On 22 Feb 2006, at 09:09, Akim Demaille wrote:

Supporting non-PODs is really tough to do properly.  We need
something like Boost's variants.

http://www.boost.org/doc/html/variant.html

The portability issues are a bit frightening :( If you care to read the
excellent material from A. Alexandrescu, you'll see what I mean.
Fortunately we need something less advanced than this, so it should be
really doable, but does require some time.

http://www.cuj.com/documents/s=7984/cujcexp2004alexandr/
http://www.cuj.com/documents/s=7982/cujcexp2006alexandr/
http://www.cuj.com/documents/s=7980/cujcexp2008alexandr/

It is unlikely that one C++ model will be suitable for everyone. For example, the reason that I use a polymorphic hierarchy is not as workaround of Bison's limitations and the absence of a discriminating unions, but that the output of the parser should be computed dynamically. Thus, I cannot do away with it.

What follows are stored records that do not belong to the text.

Relaxed structures: NiO

A uniaxial stress strained NiO along [11-20]. Positive strain is tensile. The atoms and the rest of the lattice relaxed, so that the only stress is the imposed one.

NiO (R-3m), -2% uniaxial strain along [11-20], spin-polarized, relaxed in PBEsol (VASP):
{"group": "C2/m", "cell": {"a": 5.049, "b": 2.865, "c": 2.94, "beta": 125.1}, "sites": [["Ni", "2a", 0, 0, 0], ["O", "2d", 0, 0.5, 0.5]]}

NiO (R-3m), -1% uniaxial strain along [11-20], spin-polarized, relaxed in PBEsol (VASP):
{"group": "C2/m", "cell": {"a": 5.034, "b": 2.894, "c": 2.922, "beta": 124.96}, "sites": [["Ni", "2a", 0, 0, 0], ["O", "2d", 0, 0.5, 0.5]]}

NiO (R-3m), +1% uniaxial strain along [11-20], spin-polarized, relaxed in PBEsol (VASP):
{"group": "C2/m", "cell": {"a": 5.005, "b": 2.952, "c": 2.886, "beta": 124.71}, "sites": [["Ni", "2a", 0, 0, 0], ["O", "2d", 0, 0.5, 0.5]]}

NiO (R-3m), +2% uniaxial strain along [11-20], spin-polarized, relaxed in PBEsol (VASP):
{"group": "C2/m", "cell": {"a": 4.99, "b": 2.981, "c": 2.869, "beta": 124.59}, "sites": [["Ni", "2a", 0, 0, 0], ["O", "2d", 0, 0.5, 0.5]]}

NiO (R-3m), +2% uniaxial strain along [11-20], other dimensions held, spin-polarized, relaxed in PBEsol (VASP):
{"group": "C2/m", "cell": {"a": 5.019, "b": 2.981, "c": 2.904, "beta": 124.82}, "sites": [["Ni", "2a", 0, 0, 0], ["O", "2d", 0, 0.5, 0.5]]}

Relaxed structures: Pt2InAs

Films of Pt2InAs with (100) faces were cut to different thicknesses. Each has the bulk's composition, and bare surfaces. Indices refer to the conventional cell of the ordered crystal (Pmn21). The in-plane lattice was held at the bulk's, and all atoms relaxed.

The (100) surface of Pt2InAs (Pmn21), 3.7 Å film, relaxed in PBEsol (Quantum ESPRESSO):
8
Lattice="6.2725 0 0 0 6.0886 0 0 0 14.8553" pbc="T T F"
In 3.136 3.044 5.978
As 0 0 6.164
Pt 1.458 1.522 7.428
Pt 4.814 1.522 7.428
Pt 1.458 4.566 7.428
Pt 4.814 4.566 7.428
As 0 3.044 8.691
In 3.136 0 8.877

The (100) surface of Pt2InAs (Pmn21), 5.6 Å film, relaxed in PBEsol (Quantum ESPRESSO):
12
Lattice="6.2725 0 0 0 6.0886 0 0 0 16.7106" pbc="T T F"
As 0.426 5.659 6.45
Pt 4.819 1.166 6.624
In 3.439 3.472 6.573
Pt 1.322 1.837 6.784
In 2.911 0.456 8.355
As 5.844 2.575 8.355
Pt 1.475 4.303 8.355
Pt 4.97 4.928 8.355
Pt 1.322 1.837 9.927
Pt 4.819 1.166 10.087
In 3.439 3.472 10.138
As 0.426 5.659 10.261

The (100) surface of Pt2InAs (Pmn21), 7.4 Å film, relaxed in PBEsol (Quantum ESPRESSO):
16
Lattice="6.2725 0 0 0 6.0886 0 0 0 18.5659" pbc="T T F"
As 0.427 5.671 6.281
In 3.426 3.412 6.562
Pt 4.839 1.164 6.735
Pt 1.315 1.79 6.818
Pt 1.447 4.33 8.173
Pt 4.947 4.891 8.171
As 5.897 2.554 8.435
In 2.905 0.543 8.499
In 3.367 3.587 10.067
As 0.375 5.598 10.131
Pt 4.825 1.286 10.393
Pt 1.325 1.847 10.395
Pt 4.958 4.834 11.748
Pt 1.434 4.208 11.831
In 2.846 0.368 12.004
As 5.845 2.626 12.285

If I take quote of from the first link above:
However, solutions of this sort are highly error-prone, due to the following:

Downcast errors cannot be detected at compile-time. Thus, incorrect usage of downcast constructs will lead to bugs detectable only at run-time.

One should be able to use static_cast together with Bison's static typing system, but making sure the hierarchy isn't derived as virtual. Then type errors should be detectable at compile time. One can then still use a polymorphic runtime variable.

But even when using dynamic_cast, no Bison static typing, where the errors only are detectable at runtime, I have found it not difficult to do correct programming.

Addition of new concrete types may be ignored. If a new concrete type is added to the hierarchy, existing downcast code will continue to work as-is, wholly ignoring the new type. Consequently, the programmer must manually locate and modify code at numerous locations, which often results in run-time errors that are difficult to find.
In the programming I do, this is what I want to happen: I get a set of major classes with structures that should be taken into account, but also minor classes derived from these, where their additional structure should be ignored in the parser types.
Furthermore, even when properly implemented, these solutions tend to incur a relatively significant abstraction penalty due to the use of the heap, virtual function calls, and polymorphic downcasts.
This is indeed complicated. But I found some good template classes, making it not to difficult to add the major classes above.

In summary, if one does not need a dynamic polymorphic variable in the extra-parser computations, then a discriminating union will be useful. But it does not serve as a replacement in the case a dynamic polymorphic variable is needed.